▶ Work order: What lines below hold the string "mean"? Copy them all.

(Stored entries)
- - - - - - -
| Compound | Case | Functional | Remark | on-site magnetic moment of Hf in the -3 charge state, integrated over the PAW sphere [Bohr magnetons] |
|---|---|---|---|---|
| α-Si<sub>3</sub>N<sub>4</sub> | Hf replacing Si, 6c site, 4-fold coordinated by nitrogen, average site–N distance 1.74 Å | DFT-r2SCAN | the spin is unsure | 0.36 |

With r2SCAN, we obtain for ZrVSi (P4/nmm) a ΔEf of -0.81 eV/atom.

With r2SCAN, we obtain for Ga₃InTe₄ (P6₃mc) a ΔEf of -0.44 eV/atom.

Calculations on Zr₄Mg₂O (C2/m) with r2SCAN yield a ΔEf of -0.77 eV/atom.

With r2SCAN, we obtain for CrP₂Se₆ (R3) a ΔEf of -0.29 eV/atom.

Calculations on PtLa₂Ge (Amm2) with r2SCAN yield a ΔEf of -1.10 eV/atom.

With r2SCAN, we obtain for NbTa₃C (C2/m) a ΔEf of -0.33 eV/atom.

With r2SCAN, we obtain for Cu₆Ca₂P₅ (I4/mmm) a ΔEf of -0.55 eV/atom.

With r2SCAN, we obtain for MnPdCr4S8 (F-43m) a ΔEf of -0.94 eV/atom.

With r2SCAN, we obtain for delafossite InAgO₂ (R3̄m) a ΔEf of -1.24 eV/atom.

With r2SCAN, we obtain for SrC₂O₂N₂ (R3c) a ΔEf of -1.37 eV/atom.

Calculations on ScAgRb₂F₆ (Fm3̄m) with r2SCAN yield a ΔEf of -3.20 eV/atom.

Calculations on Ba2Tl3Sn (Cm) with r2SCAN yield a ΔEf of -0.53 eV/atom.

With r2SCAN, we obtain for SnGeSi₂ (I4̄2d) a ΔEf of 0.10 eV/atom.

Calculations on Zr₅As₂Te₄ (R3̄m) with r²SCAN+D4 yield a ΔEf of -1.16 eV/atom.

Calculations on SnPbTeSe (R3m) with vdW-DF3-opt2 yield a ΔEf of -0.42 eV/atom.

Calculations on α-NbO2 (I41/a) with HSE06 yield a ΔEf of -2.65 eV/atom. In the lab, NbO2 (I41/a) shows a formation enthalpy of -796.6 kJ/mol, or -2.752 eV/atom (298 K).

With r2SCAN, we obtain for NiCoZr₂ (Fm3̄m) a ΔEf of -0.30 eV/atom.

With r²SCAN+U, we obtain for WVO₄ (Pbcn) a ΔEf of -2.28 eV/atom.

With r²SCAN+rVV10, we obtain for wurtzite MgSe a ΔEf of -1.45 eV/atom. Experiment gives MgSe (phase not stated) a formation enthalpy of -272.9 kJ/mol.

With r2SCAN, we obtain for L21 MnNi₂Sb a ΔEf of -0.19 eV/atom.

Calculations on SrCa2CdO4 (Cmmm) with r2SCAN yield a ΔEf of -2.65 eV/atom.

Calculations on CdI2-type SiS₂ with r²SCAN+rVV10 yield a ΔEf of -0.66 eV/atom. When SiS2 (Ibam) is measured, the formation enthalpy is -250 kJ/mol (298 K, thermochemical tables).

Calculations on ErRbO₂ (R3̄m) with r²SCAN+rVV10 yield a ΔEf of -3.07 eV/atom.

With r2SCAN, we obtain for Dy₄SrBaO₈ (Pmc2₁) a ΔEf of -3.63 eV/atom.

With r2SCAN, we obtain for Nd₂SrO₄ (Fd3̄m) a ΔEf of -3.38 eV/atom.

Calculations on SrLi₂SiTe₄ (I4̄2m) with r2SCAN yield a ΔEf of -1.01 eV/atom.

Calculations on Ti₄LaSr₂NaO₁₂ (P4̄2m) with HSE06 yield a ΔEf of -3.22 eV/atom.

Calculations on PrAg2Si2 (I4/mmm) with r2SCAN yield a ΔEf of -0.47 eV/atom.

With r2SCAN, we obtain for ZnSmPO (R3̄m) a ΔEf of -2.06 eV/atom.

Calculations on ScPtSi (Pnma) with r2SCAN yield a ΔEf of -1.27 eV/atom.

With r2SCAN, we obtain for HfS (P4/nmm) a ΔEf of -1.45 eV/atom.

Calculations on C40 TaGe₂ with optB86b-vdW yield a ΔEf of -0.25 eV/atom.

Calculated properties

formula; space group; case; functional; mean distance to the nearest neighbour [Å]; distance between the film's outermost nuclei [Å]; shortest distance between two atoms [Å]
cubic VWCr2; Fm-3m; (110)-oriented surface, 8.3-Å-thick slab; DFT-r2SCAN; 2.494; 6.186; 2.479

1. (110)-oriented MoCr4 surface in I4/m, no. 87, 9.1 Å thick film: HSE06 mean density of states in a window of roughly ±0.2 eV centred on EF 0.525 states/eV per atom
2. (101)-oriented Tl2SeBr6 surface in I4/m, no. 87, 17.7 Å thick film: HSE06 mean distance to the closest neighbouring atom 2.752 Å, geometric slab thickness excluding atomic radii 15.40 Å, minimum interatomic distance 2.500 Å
- - - - - - -
▶ Output for this exercise:
formula; space group; case; functional; mean distance to the nearest neighbour [Å]; distance between the film's outermost nuclei [Å]; shortest distance between two atoms [Å]
1. (110)-oriented MoCr4 surface in I4/m, no. 87, 9.1 Å thick film: HSE06 mean density of states in a window of roughly ±0.2 eV centred on EF 0.525 states/eV per atom
2. (101)-oriented Tl2SeBr6 surface in I4/m, no. 87, 17.7 Å thick film: HSE06 mean distance to the closest neighbouring atom 2.752 Å, geometric slab thickness excluding atomic radii 15.40 Å, minimum interatomic distance 2.500 Å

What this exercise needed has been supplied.